Distributed Systems: Why
Ever since I was a child I have had this instinctive urge for expansion and growth. To me, the function and duty of a quality human being is the sincere and honest development of one’s potential. – Bruce Lee
Sincere and honest development of one’s potential – it does not apply only on us but also on the things we build. When demand goes up the supply must also match, failing which can be chaotic. Capacity for expansion and growth is vital for survival of not only ours but also of our creations. We need to ensure that our software is scalable.
Scalability is the capability of a system, network, or process to handle a growing amount of work, or its potential to be enlarged to accommodate that growth. While there are various dimensions of scalability, the type of scalability I want to discuss is Load Scalability, it’s the ability for a system to easily expand and contract its resource pool to accommodate heavier or lighter loads or number of inputs. Alternatively, the ease with which a system or component can be modified, added, or removed, to accommodate changing load.
Methods of adding more resources for a particular application fall into two broad categories - Horizontal and Vertical Scaling. So if you need to scale your system either you can do vertical scaling which means, you add more memory CPU and hard drive to an existing host or you do a horizontal scaling which is to keep one host small but instead add another host.
Vertical scaling can be expensive and also there is a limitation of how much memory and CPU you can add to a single host on the other hand in horizontal scaling you can infinitely keep adding more hosts so obviously horizontal scaling is more preferred than vertical scaling. Welcome to the world of distributed systems!
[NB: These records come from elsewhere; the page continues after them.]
Te -10.056 5.419 43.328
Te -3.688 5.419 43.328
Te -13.355 3.263 43.781
Te -6.987 3.263 43.781
Te -0.62 3.263 43.781
Te -13.358 7.571 43.784
Te -6.99 7.571 43.784
Te -0.622 7.571 43.784

The strained slab of Cmcm Pd3Te2(110) alone (72 Pd and 48 Te atoms), relaxed in r2SCAN+rVV10:
120
Lattice="0 8.2721 0 -19.1035 0 0 0 0 26.88" pbc="T T F"
Te -12.884 1.266 6.522
Te -6.517 1.266 6.522
Te -0.149 1.267 6.522
Pd -18.315 3.649 7.377
Pd -11.947 3.648 7.376
Pd -5.579 3.648 7.376
Pd -18.315 7.157 7.378
Pd -11.947 7.156 7.379
Pd -5.579 7.156 7.378
Pd -16.887 1.267 7.749
Pd -10.52 1.267 7.749
Pd -4.152 1.267 7.749
Pd -16.154 5.404 7.909
Pd -9.787 5.404 7.909
Pd -3.419 5.403 7.909
Pd -14.511 2.758 8.205
Pd -8.144 2.758 8.205
Pd -1.776 2.759 8.205
Pd -14.512 8.047 8.206
Pd -8.143 8.047 8.206
Pd -1.776 8.048 8.206
Te -13.593 5.402 8.317
Te -7.226 5.402 8.317
Te -0.858 5.402 8.317
Te -16.795 3.325 9.475
Te -10.428 3.325 9.475
Te -4.06 3.325 9.475
Te -16.795 7.484 9.477
Te -10.427 7.483 9.477
Te -4.059 7.483 9.477
Te -13.806 1.268 10.344
Te -7.438 1.268 10.344
Te -1.071 1.269 10.344
Pd -12.903 3.892 10.609
Pd -6.535 3.893 10.609
Pd -0.167 3.893 10.609
Pd -12.904 6.915 10.607
Pd -6.536 6.915 10.607
Pd -0.169 6.915 10.607
Pd -17.682 1.27 11.18
Pd -11.314 1.27 11.18
Pd -4.946 1.269 11.18
Pd -16.934 5.404 11.37
Pd -10.567 5.404 11.37
Pd -4.199 5.404 11.37
Pd -15.401 2.809 11.884
Pd -9.033 2.809 11.884
Pd -2.665 2.809 11.884
Pd -15.4 8.004 11.883
Pd -9.032 8.004 11.883
Pd -2.664 8.004 11.883
Te -14.445 5.404 12.176
Te -8.077 5.404 12.176
Te -1.709 5.404 12.176
Te -17.847 3.34 13.124
Te -11.479 3.34 13.124
Te -5.111 3.34 13.124
Te -17.85 7.472 13.123
Te -11.482 7.472 13.123
Te -5.114 7.472 13.123
Te -14.884 1.27 14.071
Te -8.516 1.27 14.071
Te -2.148 1.27 14.071
Pd -13.925 3.869 14.364
Pd -7.557 3.869 14.364
Pd -1.189 3.869 14.364
Pd -13.927 6.937 14.367
Pd -7.559 6.937 14.367
Pd -1.191 6.937 14.367
Pd -18.756 1.267 14.869
Pd -12.389 1.267 14.869
Pd -6.021 1.267 14.869
Pd -18.026 5.405 15.095
Pd -11.659 5.405 15.095
Pd -5.291 5.405 15.095
Pd -16.45 2.795 15.655
Pd -10.082 2.795 15.655
Pd -3.714 2.795 15.655
Pd -16.451 8.019 15.65
Pd -10.083 8.019 15.65
Pd -3.715 8.019 15.65
Te -15.529 5.403 15.957
Te -9.162 5.403 15.957
Te -2.794 5.403 15.957
Te -18.937 3.352 16.772
Te -12.569 3.352 16.772
Te -6.201 3.352 16.772
Te -18.935 7.457 16.771
Te -12.567 7.457 16.771
Te -6.199 7.457 16.771
Te -15.854 1.264 17.883
Te -9.486 1.264 17.883
Te -3.118 1.264 17.883
Pd -14.913 3.925 18.22
Pd -8.545 3.925 18.22
Pd -2.178 3.925 18.22
Pd -14.914 6.877 18.221
Pd -8.546 6.877 18.221
Pd -2.179 6.877 18.221
Pd -13.284 1.263 18.556
Pd -6.916 1.263 18.556
Pd -0.548 1.263 18.556
Pd -18.954 5.399 18.962
Pd -12.586 5.399 18.962
Pd -6.218 5.399 18.962
Pd -17.44 2.996 19.082
Pd -11.072 2.996 19.082
Pd -4.704 2.996 19.082
Pd -17.443 7.806 19.087
Pd -11.075 7.806 19.087
Pd -4.708 7.806 19.087
Te -16.448 5.4 19.907
Te -10.08 5.4 19.907
Te -3.712 5.4 19.907
Te -13.38 3.244 20.36
Te -7.012 3.244 20.36
Te -0.644 3.244 20.36
Te -13.383 7.552 20.363
Te -7.015 7.552 20.363
Te -0.647 7.552 20.363

The interface (24 Ba, 48 Mg, 72 Pd, 48 Sb and 48 Te atoms), relaxed in r2SCAN+rVV10:
240
Lattice="0 8.2721 0 -19.1035 0 0 0 0 51.2" pbc="T T F"
Mg -16.72 1.381 6.764
Mg -11.944 1.381 6.764
Mg -7.168 1.381 6.764
Mg -2.392 1.381 6.764
Mg -14.332 5.517 6.764
Mg -9.556 5.517 6.764
Mg -4.78 5.517 6.764
Mg -0.004 5.517 6.764
Sb -14.33 2.758 7.297
Sb -9.554 2.758 7.297
Sb -4.778 2.758 7.297
Sb -0.002 2.758 7.297
Sb -16.718 6.894 7.297
Sb -11.942 6.894 7.297
Sb -7.166 6.894 7.297
Sb -2.39 6.894 7.297
Ba -14.326 0.003 9.602
Ba -9.55 0.003 9.602
Ba -4.775 0.003 9.602
Ba 0.001 0.003 9.602
Ba -16.714 4.139 9.602
Ba -11.938 4.139 9.602
Ba -7.162 4.139 9.602
Ba -2.387 4.139 9.602
Sb -16.716 1.379 11.784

Andrew Tannenbaum defines a distributed system as a collection of independent computers that appear to its users as one computer. Distributed Systems such as Cassandra Cluster act like a single system but they in fact are composed of many computers. Distributed Systems have three characteristics for something to qualify as a distributed system – concurrency of components, lack of a global clock, and independent failure of components. But everything has a flip side and here, you have to deal with all the distributed system challenges like data synchronization, security, exception handing, logging.
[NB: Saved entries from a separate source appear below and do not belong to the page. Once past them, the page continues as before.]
Si 6.931 6.934 1.386
Si 12.476 6.938 1.388
Si 4.16 9.708 1.385
Si 9.705 9.708 1.386
Si 1.386 12.479 1.386
Si 6.932 12.479 1.385
Si -1.384 15.249 1.388
Si 4.161 15.253 1.386
Si 1.391 18.023 1.388
Ge 2.774 -2.77 2.77
Ge 8.316 -2.774 2.774
Ge 13.814 -2.825 2.825
Ge 0.009 0.003 2.779
Ge 5.546 0 2.773
Ge 11.083 -0.003 2.779
Ge 16.639 0 2.828
Ge -2.722 2.825 2.825
Ge 2.776 2.774 2.774
Ge 8.318 2.771 2.77
Ge 13.86 2.779 2.779
Ge 5.547 5.545 2.77
Ge 11.092 5.548 2.771
Ge 0.01 5.557 2.778
Ge -2.774 8.323 2.774
Ge 2.775 8.323 2.772
Ge 8.32 8.319 2.77
Ge -0.003 11.094 2.77
Ge 5.546 11.093 2.77
Ge 2.772 13.868 2.77
Ge 8.316 13.864 2.772
Ge 0 16.639 2.771
Si 4.161 -4.155 4.155
Si 9.703 -4.16 4.16
Si 15.257 -4.179 4.179
Si 1.391 -1.388 4.164
Si 6.932 -1.385 4.159
Si 12.461 -1.382 4.179
Si -1.369 1.382 4.179
Si 4.16 1.385 4.159
Si 9.701 1.388 4.164
Si 15.237 1.403 4.181
Si -4.165 4.179 4.179
Si 1.389 4.16 4.16
Si 6.931 4.155 4.155
Si 12.474 4.166 4.166
Si -1.388 6.936 4.16
Si 4.158 6.93 4.155
Si 9.706 6.934 4.157
Si 1.382 9.706 4.155
Si 6.933 9.707 4.154
Si -1.393 12.479 4.154
Si 4.159 12.48 4.154
Si -4.16 15.249 4.164
Si 1.386 15.253 4.157
Ge 8.317 -5.546 5.546
Ge 5.545 -2.771 5.545
Ge 2.775 0.001 5.548
Ge 8.316 -0.001 5.548
Ge 5.547 2.771 5.545
Ge 11.092 2.771 5.548
Ge 2.775 5.546 5.546
Ge 8.323 5.536 5.536
Ge 13.868 5.548 5.548
Ge -5.547 8.323 5.548
Ge -0.002 8.322 5.546
Ge 5.549 8.315 5.537
Ge 11.103 8.316 5.536
Ge -2.777 11.094 5.545
Ge 2.767 11.097 5.537
Ge 8.324 11.09 5.537
Ge -5.548 13.864 5.548
Ge -0.012 13.871 5.536
Ge 5.543 13.872 5.537
Ge 13.862 -5.557 5.557
Ge 11.082 -2.778 5.557
Ge 13.861 -0.003 5.557
Ge 0.01 2.778 5.557
Ge -2.77 5.557 5.557
Si 9.711 -6.928 6.928
Si 6.934 -4.155 6.93
Si 12.479 -4.16 6.936
Si 4.161 -1.386 6.934
Si 9.7 -1.385 6.939
Si 1.391 1.385 6.939
Si 6.931 1.386 6.934
Si 12.476 1.388 6.938
Si -1.388 4.16 6.936
Si 4.158 4.155 6.93
Si 9.706 4.157 6.934
Si -4.162 6.939 6.939
Si 1.38 6.928 6.928
Si 6.928 6.915 6.915
Si 12.482 6.934 6.934
Si -6.933 9.708 6.934
Si -1.393 9.706 6.93
Si 4.143 9.691 6.912
Si 9.724 9.711 6.915
Si -4.162 12.479 6.934
Si 1.367 12.476 6.915
Si 6.948 12.496 6.912
Ge 8.325 -8.314 8.314
Ge 5.543 -5.537 8.315
Ge 11.094 -5.546 8.322
Ge 2.772 -2.77 8.319
Ge 8.316 -2.772 8.323
Ge 0.001 0.001 8.323
Ge 5.546 0 8.321
Ge 11.091 -0.001 8.323
Ge -2.774 2.774 8.323
Ge 2.775 2.772 8.323
Ge 8.32 2.77 8.319
Ge -5.547 5.549 8.323
Ge -0.002 5.546 8.322
Ge 5.549 5.537 8.315
Ge 11.103 5.536 8.316
Ge -8.318 8.319 8.319
Ge -2.775 8.323 8.323
Ge 2.766 8.314 8.314
Ge 8.371 8.268 8.268
Ge -5.548 11.094 8.321
Ge -0.011 11.097 8.315
Ge 5.546 11.094 8.265
Si 9.727 -9.691 9.691
Si 6.948 -6.912 9.691
Si 4.159 -4.154 9.707
Si 9.71 -4.155 9.706
Si 1.386 -1.386 9.708
Si 6.932 -1.385 9.708
Si 4.16 1.385 9.708
Si 9.705 1.386 9.708
Si 1.382 4.155 9.706
Si 6.933 4.154 9.707
Si -6.933 6.934 9.708
Si -1.393 6.93 9.706
Si 4.143 6.912 9.691
Si 9.724 6.915 9.711
Si -9.702 9.707 9.707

Even though concurrent applications need not be distributed, often distributed systems are inherently concurrent so that opens up new frontier of problems - deadlocks, race conditions, byzantine failure, runtime differences and so on affect all systems that involve asynchronous coordination.
But the benefits of a distributed system outweighs the shortcomings by a huge margin. Lets take a look at terminology and the available tools to facilitate distributed systems and to overcome its limitations.
Distributed Systems: Terms
It’s clear enough that you are making some distinction in what you said, that there is some nicety of terminology in your words. I can’t quite follow you. – Flann O’Brien
It’s undeniably important to understand the meaning of technical jargons and the concept behind them in order to understand true nature of the distributed systems. You should read more about them for more insights.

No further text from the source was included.